The Ambivalent Revolution
Forging State and Nation in Chiapas, 1910-1945
My first major research project grew out of my longstanding interest in nationalism, marginalized populations, and revolution. Chiapas, Mexico, is an ethnically diverse, impoverished state bordering on Guatemala, and it proved to be the ideal laboratory for the study of state- and nation-building after 1920. Teachers from Mexico’s fledgling Ministry of Public Education (SEP) sought to bring to rural Chiapas the land, labor, and pro-Indian reforms that we usually associate with the Mexican revolution. Ranchers, coffee planters, alcohol merchants, debt labor contractors and even state governors resisted the federal blueprint. They fiercely defended their interests against teachers who doubled as agrarian reformers, unionizers, political agitators, social reformers, and labor inspectors.

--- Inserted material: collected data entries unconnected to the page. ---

Calculated properties

| crystal | space group | case | method | result | experiment |
|---|---|---|---|---|---|
| NbS2Se2W | - | two-dimensional crystal | GGA-PBEsol | density of states within about 0.2 eV of the Fermi level 0.528 states/eV per atom | - |
| F4MnNi | Cmmm, no. 65 | uniaxial strain ∥ [100]: -2.4% | GGA-PBEsol | magnetic moment 0.5 μB/atom | - |
| gaspéite (CNiO3) | - | (0001) biaxial strain, ε = -0.5% | SevenNet-0 (machine-learned potential) | volume 9 Å³/atom | unstrained CNiO3 (R-3c): volume 8.98 Å³/atom (diffraction) |
| GeSi3W2 | C2/m, no. 12 | uniaxial strain ∥ [100]: +1.5% | r²SCAN | density of states within about 0.4 eV of the Fermi level 0.132 states/eV per atom | - |
| Bi2Sb2Se3Te3 | R3m, no. 160 | uniaxial strain ∥ [11-20]: +2% | PET-OMAD-S+D3(BJ) (machine-learned potential) | energy relative to the unstrained cell 1.227 meV/atom; uniaxial stress, positive in tension 0.689 GPa | - |
| GeMgN2 | P3m1, no. 156 | - | PBEsol+D3(BJ) | shear modulus (Hill average) 68.12 GPa; Young's modulus (Hill average) 175.5 GPa; elastic constant C11 245.7 GPa; elastic constant C12 98.78 GPa; elastic constant C13 67.55 GPa; elastic constant C33 282.2 GPa | - |
| In2N5Sc3 | R-3m, no. 166 | (0001) biaxial strain, ε = +1.5% | PBE+rVV10L | computed band gap 1.3 eV | - |
| rock-salt PbTe | Fm-3m | at 1.5 GPa | GGA-PBEsol | lattice constant a 6.378 Å; density 8.573 g/cm³; mean distance to the nearest neighbour 3.189 Å; shortest distance from Pb to its first shell of neighbours 3.189 Å; longest distance from Pb to its first shell of neighbours 3.189 Å; change in volume -3.046 % | PbTe (Fm-3m) at ambient pressure: a = 6.45 Å (286 K); PbTe (NaCl structure, Fm-3m) at ambient pressure: density 8.25 g/cm³ |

Mestizo (mixed Spanish and Indian) peasants and workers, for their part, generally supported the teachers and came to embrace populist pedagogy during the presidency of Lázaro Cárdenas (1934-40). Meanwhile, the state’s highland indigenous communities rejected the SEP's cultural project throughout the period of study. Indeed, the Zapatista insurrection of 1994 dramatically indicted several decades of failed federal Indian policy in Chiapas and underscored the revolution’s “ambivalent” outcome.